Work task ▸
According to the film list, which actor plays the tightly-wound sculptor in Showing Up?

Passage for review ▸
Start of Block
A remarkably beautiful feature debut by Celine Song, Past Lives is not really a romantic tale, but a nuanced exploration of connections, distance, and time, telling the story of a childhood romance and its players reuniting after years apart. It's a love triangle with equally perfect corners, with a perfect beginning (the trio sitting at a bar, described by unseen others) and a perfect, unspoken ending.

3. Priscilla

Sofia Coppola's delicate, humane film is the flip side of last year's flashy Elvis, telling the story of Elvis's partner Priscilla (Cailee Spaeny), made to stay behind, forbidden to express herself, and forced to pass the unbearable hours alone. Unlike a normal biopic that merely tells what happened, Coppola imagines what it all must have felt like.

4. Fallen Leaves

One of the great masters of deadpan, Finnish filmmaker Aki Kaurismäki has been around for decades, yet has never achieved magic quite like this oddball tale of two would-be romantic partners whose coupling is derailed by several ridiculous roadblocks, as if the universe itself were a stoic prankster.

5. Menus-Plaisirs — Les Troigros

Legendary documentary filmmaker Frederick Wiseman, 93 as of this writing, gifts us one of his most dynamic films, a magnificent, four-hour food movie about a family of famous French chefs, but it's also an exploration of the best (and pettiest) of human behaviors.

6. Showing Up

Kelly Reichardt's look at a community of artists in Portland — with Michelle Williams as a tightly-wound sculptor — is like a lovely little short story, with mostly ordinary things happening to mostly ordinary people, but still adding up to something extraordinary.

7. The Zone of Interest

Jonathan Glazer's brilliantly deceptive Holocaust film never directly shows any atrocities in its story of a Nazi officer and his family, living in the shadow of a concentration camp. The real trick of the film is that you find yourself going along with its rhythms, almost becoming complacent, before being shocked awake again. It's a good lesson for life.

8. Asteroid City

One of Wes Anderson's finest films, exploring everything from loss to showbiz to life in the universe, Asteroid City has a breathable, exterior feel — less stuffy than his previous film — and so many fleeting moments of existential wonder, that it almost requires a viewing in slow-motion.

9. May December

Director Todd Haynes and star Julianne Moore return to the darkly queasy territory they explored in their masterpiece Safe in this story of an actor (Natalie Portman) shadowing an unusual couple. Surface pleasantries give way to secret, stabbing undercurrents.
End of Block
Supplied material ▸
Start of Block
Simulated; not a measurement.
{"formula": "LiInSn", "space_group": "F-43m", "property": "optical response and colour of a metal", "method": {"name": "r²SCAN", "program": "dft", "known_error": "In our tests on 21 metals, its reflectance near 633 nm missed the measured one by 4 percentage points in the median, but by 19 to 28 in copper, TiN and AuAl₂, and in an earlier test by 38 in VN."}, "notes": ["The spectrum is that of independent particles, without local fields or spin–orbit coupling. The free electrons' damping isn't calculated, but taken as 0.1 eV. The transitions between bands are smeared by 0.1 eV, and their lifetimes, which would smooth peaks and dips, are left out.", "A reflectance is a flat surface's at normal incidence, and the colour is that of its mirror reflection in daylight. They and ε are means over polarisations. The film is free-standing and has that mean ε, and the sunlight is AM1.5G. The sphere is far smaller than the wavelength, and a value for a range is a mean over photon energy. The dip is the lowest clear local minimum from 390 to 750 nm, and its place is only rough.", "The remaining notes are on the crystal's structure and ground state.", "A real form can lie above another if it is made at high pressure or temperature. DFT can also misrank two forms, as r²SCAN puts rutile above anatase, and hcp Co above bcc."], "caution": "Some of these results are doubtful; see the notes after them.", "values": {"unscreened_plasma_energy_of_free_electrons_eV": null, "lowest_plasmon_eV": null, "interband_onset_eV": null, "reflectance_percent": {"450 nm": 54, "550 nm": 50, "633 nm": 49, "650 nm": 49}, "permittivity_at_633_nm": {"ε1": 12, "ε2": 21}, "dip_in_reflectance": {"wavelength_nm": 620, "reflectance_percent": 49}, "interband_ε2": {"0.5 eV": 4.6, "0.75 eV": 13, "1 eV": 27, "1.25 eV": 27, "1.5 eV": 22, "2 eV": 21, "3 eV": 34, "5 eV": 4.2}, "colour_CIELAB": {"L*": 76, "a*": 2, "b*": -5, "C*": 5}, "sunlight_absorbed_by_an_opaque_piece_percent": 47, "daylight_through_a_10_nm_film_percent": 20, "absorption_of_a_small_sphere_in_water_um2_per_um3": {"400 to 700 nm": 8.0, "700 to 1350 nm": 3.5}, "mean_interband_ε2_from_800_to_2500_nm": 20}, "structure": {"cell": {"a": 6.713}, "sites": [["Li", "4a", 0, 0, 0], ["In", "4c", 0.25, 0.25, 0.25], ["Sn", "4b", 0.5, 0.5, 0.5]], "relaxed_in": "r²SCAN", "starting_structure": "a measured one from the Crystallography Open Database"}, "ground_state": {"method": "r²SCAN", "program": "dft", "energy_above_hull_meV_per_atom": 36, "magnetic_order": "none"}, "notes_on_the_results": {"notes": ["In this method it is a semimetal, whose few free carriers depend on how the Fermi level is smeared. Their plasma energy comes out about 1.2 eV, which is too rough to count as a value, and the plasmon gets none either.", "Up to 8 eV, the mean ε₂ of the transitions between bands has local peaks of 29 at 1.2 eV and 34 at 3.0 eV. It is already over 1 at 0.3 eV, the lowest energy that is looked at, so no onset is given.", "The absorption of a small sphere of it in water has no strong, clear peak between 0.5 and 5 eV, but rises to 90 μm² per μm³ by 5 eV. The sphere's plasmon needs ε₁ near −3.5 and a small ε₂.", "The remaining notes are on the crystal's structure and ground state.", "The crystal lies 36 meV per atom above another structure of this formula, one from the Materials Project in space group F-43m too but with its atoms arranged differently.", "The ground state's bands, in r²SCAN, touch or overlap only slightly, and that functional can close a real gap."]}, "run_times": {"this_property": ["r²SCAN single point with independent-particle optics (3 atoms, 9×9×9 k-mesh, 22 empty bands): 21 s on 4 vCPUs (AMD EPYC)."]}}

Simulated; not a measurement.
{"formula": "AuTiS2", "space_group": "P6_3/mmc", "property": "orbital make-up of the electronic states", "method": {"name": "r²SCAN, with Löwdin's projections of the states", "program": "our DFT code", "known_error": "In our tests on 61 crystals, our DFT code and VASP agreed within 0.05 eV on a centre and 1 point on a share nine times in ten, but another choice of orbitals often changes a share by 10 to 60% of itself, and typically moves a centre by 0.1 eV, or by 0.3 for an early metal's d and 0.7 for a metal's p."}, "notes": ["Our DFT code projects the states on free atoms' orbitals, made orthogonal by Löwdin's method, and our own script averages over energy, so counts and shares are approximate.", "A shell's centre is the mean energy of the middle 80% of its filled states, over all its element's atoms, and its marks are the means around their 10% and 90% points. Its count includes its share of the bonds, so a formally empty shell has one too.", "Energies are from the valence-band top, and states are counted down to −12 eV, or −17 for Ti 3d and S 3p. A shell may have gaps between its marks, so its centre is a mean and needn't be a level. Weight in a distant band can pull a mark far out, and the centre too.", "The shares of the highest filled and the lowest empty state are means over any states that are degenerate with them. Those within 0.3 eV can differ, since a flatter band nearby can outweigh that state.", "The rest of the states lies in shells that aren't named, such as most elements' outer s, or in no orbital, as between the atoms. Most metals' empty p shells aren't projected on, so their neighbours' counts and shares take in part of that weight.", "These states are calculated without spin–orbit coupling, which would split Au 5d.", "The remaining notes are on the crystal's structure and ground state.", "r²SCAN can choose the wrong magnetic order, or give one to a crystal that really has none."], "caution": "The crystal's structure or ground state is in some doubt; see the notes after the results.", "structure": {"cell": {"a": 3.422, "c": 15.038}, "sites": [["Au", "2a", 0, 0, 0], ["Ti", "2c", "1/3", "2/3", 0.25], ["S", "4e", 0, 0, 0.1534]], "relaxed_in": "r²SCAN", "starting_structure": "a calculated one from the Alexandria database"}, "values": {"filled_shells": {"Au 5d": {"electrons_per_atom": 9.6, "centre_eV": -3.93, "lower_mark_eV": -5.8, "upper_mark_eV": -2.4}, "Ti 3d": {"electrons_per_atom": 2.8, "centre_eV": -2.82, "lower_mark_eV": -8.0, "upper_mark_eV": -0.5}, "S 3p": {"electrons_per_atom": 4.6, "centre_eV": -4.23, "lower_mark_eV": -6.8, "upper_mark_eV": -2.3}}, "shares_within_0.3_eV_of_the_valence_band_top_percent": {"Ti 3d": 87, "S 3p": 8, "Au 5d": 1, "the rest": 4}, "shares_within_0.3_eV_of_the_conduction_band_bottom_percent": {"Ti 3d": 72, "S 3p": 7, "Au 5d": 2, "the rest": 19}, "shares_of_the_highest_filled_state_percent": {"Ti 3d": 89, "S 3p": 8, "Au 5d": 1, "the rest": 2}, "shares_of_the_lowest_empty_state_percent": {"Ti 3d": 71, "S 3p": 5, "Au 5d": 2, "the rest": 22}}, "ground_state": {"method": "r²SCAN", "program": "our DFT code", "energy_above_hull_meV_per_atom": 49, "magnetic_order": "antiferromagnetic"}, "notes_on_the_results": {"notes": ["The remaining notes are on the crystal's structure and ground state.", "Calculated moments can open a gap as narrow as this crystal's in one that is really a metal, as r²SCAN's do in TaSe₂, though a real gap may also be wider."]}, "run_times": {"this_property": ["Our DFT code, r²SCAN single point with density of states (8 atoms, 300 k-points, 1,444-point k-mesh for the density of states, spin-polarised): 15 s on 16 vCPUs (AMD EPYC)."]}}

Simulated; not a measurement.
{"formula": "TaF5", "space_group": "P2_1/c", "property": "orbital make-up of the electronic states", "method": {"name": "r²SCAN+rVV10, with Löwdin's projections of the states", "program": "our DFT code", "known_error": "In our tests on 61 crystals, our DFT code and VASP agreed within 0.05 eV on a centre and 1 point on a share nine times in ten, but another choice of orbitals often changes a share by 10 to 60% of itself, and typically moves a centre by 0.1 eV, or by 0.3 for an early metal's d and 0.7 for a metal's p."}, "notes": ["Our DFT code projects the states on free atoms' orbitals, made orthogonal by Löwdin's method, and our own script averages over energy, so counts and shares are approximate.", "A shell's centre is the mean energy of the middle 80% of its filled states, over all its element's atoms, and its marks are the means around their 10% and 90% points. Its count includes its share of the bonds, so a formally empty shell has one too.", "What a shell has below the lowest energy that is counted, as in the 2s bands of N, O and F, is left out, so its count can be short.", "Energies are from the valence-band top, and states are counted down to −12 eV. A shell may have gaps between its marks, so its centre is a mean and needn't be a level. Weight in a distant band can pull a mark far out, and the centre too.", "The shares of the highest filled and the lowest empty state are means over any states that are degenerate with them. Those within 0.3 eV can differ, since a flatter band nearby can outweigh that state.", "The rest of the states lies in shells that aren't named, such as most elements' outer s, or in no orbital, as between the atoms. Most metals' empty p shells aren't projected on, so their neighbours' counts and shares take in part of that weight.", "These states are calculated without spin–orbit coupling, which would split Ta 5d.", "The remaining notes are on the crystal's structure and ground state.", "The gap of a halide in r²SCAN+rVV10 is typically 25 to 35% too narrow, by our tests.", "With spin–orbit coupling a gap in r²SCAN+rVV10 is usually too narrow, so it needn't be nearer the real one than the gap without."], "caution": "The crystal's structure or ground state is in some doubt; see the notes after the results.", "structure": {"cell": {"a": 5.023, "b": 9.013, "c": 8.078, "beta": 115.2}, "sites": [["Ta", "4e", -0.0116, 0.2597, 0.3662], ["F", "4e", 0.1918, 0.5553, 0.6669], ["F", "4e", -0.0419, 0.226, 0.1071], ["F", "4e", 0.365, 0.6575, 0.2459], ["F", "4e", 0.2157, 0.0954, 0.4841], ["F", "4e", 0.3247, 0.1442, 0.8797]], "relaxed_in": "r²SCAN+rVV10", "starting_structure": "a calculated one from the Alexandria database"}, "values": {"filled_shells": {"Ta 5d": {"electrons_per_atom": 2.0, "centre_eV": -3.0, "lower_mark_eV": -4.6, "upper_mark_eV": -1.4}, "F 2p": {"electrons_per_atom": 5.5, "centre_eV": -1.61, "lower_mark_eV": -3.7, "upper_mark_eV": -0.3}}, "shares_within_0.3_eV_of_the_valence_band_top_percent": {"F 2p": 99, "the rest": 1}, "shares_within_0.3_eV_of_the_conduction_band_bottom_percent": {"Ta 5d": 76, "F 2p": 20, "the rest": 4}, "shares_of_the_highest_filled_state_percent": {"F 2p": 99}, "shares_of_the_lowest_empty_state_percent": {"Ta 5d": 79, "F 2p": 20, "the rest": 2}}, "ground_state": {"method": "r²SCAN+rVV10", "program": "our DFT code", "energy_above_hull_meV_per_atom": 76, "magnetic_order": "none"}, "notes_on_the_results": {"notes": ["The remaining notes are on the crystal's structure and ground state.", "The crystal's relaxation moved far from the starting structure.", "The crystal lies 76 meV per atom above another structure of this formula, a measured one (COD 1528377) in space group C2/m."]}, "run_times": {"this_property": ["Our DFT code, r²SCAN+rVV10 single point with density of states (24 atoms, 60 k-points, 528-point k-mesh for the density of states): 83 s on 16 vCPUs (Intel Xeon)."]}}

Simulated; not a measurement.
{"formula": "CaIrSn3", "space_group": "I4mm", "property": "orbital make-up of the electronic states", "method": {"name": "r²SCAN, with Löwdin's projections of the states", "program": "our DFT code", "known_error": "In our tests on 61 crystals, our DFT code and VASP agreed within 0.05 eV on a centre and 1 point on a share nine times in ten, but another choice of orbitals often changes a share by 10 to 60% of itself, and typically moves a centre by 0.1 eV, or by 0.3 for an early metal's d and 0.7 for a metal's p."}, "notes": ["Our DFT code projects the states on free atoms' orbitals, made orthogonal by Löwdin's method, and our own script averages over energy, so counts and shares are approximate.", "A shell's centre is the mean energy of the middle 80% of its filled states, over all its element's atoms, and its marks are the means around their 10% and 90% points. Its count includes its share of the bonds, so a formally empty shell has one too.", "Energies are from the Fermi level, and states are counted down to −12 eV, or −17 for Sn 5s and Sn 5p. A shell may have gaps between its marks, so its centre is a mean and needn't be a level. Weight in a distant band can pull a mark far out, and the centre too.", "Densities of states are of both spins, and are converged to about 5%, except beside narrow peaks and in dips. Those at the Fermi level are averaged over about 0.1 eV, so beside a steep edge they take in its tail.", "The rest of the states lies in shells that aren't named, such as most elements' outer s, or in no orbital, as between the atoms. Most metals' empty p shells aren't projected on, so their neighbours' counts and shares take in part of that weight.", "The empty d shell of Ca is projected on for the shares, and not for the counts.", "The d shell of Ca is wide enough to take in part of the neighbours' states, so its weight at the Fermi level can be too high.", "These states are calculated without spin–orbit coupling, which would split Ir 5d and Sn 5p."], "structure": {"cell": {"a": 4.769, "c": 11.053}, "sites": [["Ca", "2a", 0, 0, 0], ["Ir", "2a", 0, 0, 0.3478], ["Sn", "2a", 0, 0, 0.5759], ["Sn", "4b", 0, 0.5, 0.2497]], "relaxed_in": "r²SCAN", "starting_structure": "a calculated one from the Alexandria database"}, "values": {"filled_shells": {"Ir 5d": {"electrons_per_atom": 8.3, "centre_eV": -2.75, "lower_mark_eV": -4.6, "upper_mark_eV": -1.1}, "Sn 5s": {"electrons_per_atom": 1.5, "centre_eV": -7.37, "lower_mark_eV": -10.1, "upper_mark_eV": -2.3}, "Sn 5p": {"electrons_per_atom": 2.8, "centre_eV": -3.14, "lower_mark_eV": -7.4, "upper_mark_eV": -0.6}}, "states_at_the_fermi_level_per_eV_per_atom": 0.34, "mean_states_per_eV_per_atom_in_ranges_from_the_fermi_level": {"−1.5 to 0 eV": 0.55, "−0.3 to 0 eV": 0.44, "0 to 0.3 eV": 0.32, "0 to 1.5 eV": 0.29}, "shares_at_the_fermi_level_percent": {"Sn 5p": 48, "Ir 5d": 22, "Ca 3d": 12, "Sn 5s": 10, "the rest": 8}, "states_at_the_fermi_level_per_eV_per_atom_of_its_element": {"Ca 3d": 0.2, "Ir 5d": 0.37, "Sn 5s": 0.06, "Sn 5p": 0.27}}, "ground_state": {"method": "r²SCAN", "program": "our DFT code", "energy_above_hull_meV_per_atom": 94, "magnetic_order": "none"}, "notes_on_the_results": {"notes": ["Within 1.5 eV of the Fermi level the density of states, per eV and atom and averaged over about 0.1 eV, is highest (0.63) at −0.35 eV. Within 1.5 eV of the Fermi level it is lowest (0.24) at +0.60 eV."]}, "run_times": {"this_property": ["Our DFT code, r²SCAN single point with density of states, 2 runs (5 atoms, 8×8×8 k-mesh, 15×15×15 k-mesh for the density of states): 30 to 40 s each on 4 vCPUs (AMD EPYC).", "Of these, the runs added for the analysis of the shells (methods run: r²SCAN) used 2.0 vCPU-minutes.", "Of these, the runs added for the analysis of the Fermi level (methods run: r²SCAN) used 2.7 vCPU-minutes.", "A calculation may also rest on runs that weren't added for it."]}}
End of Block
Task answer ▸
Michelle Williams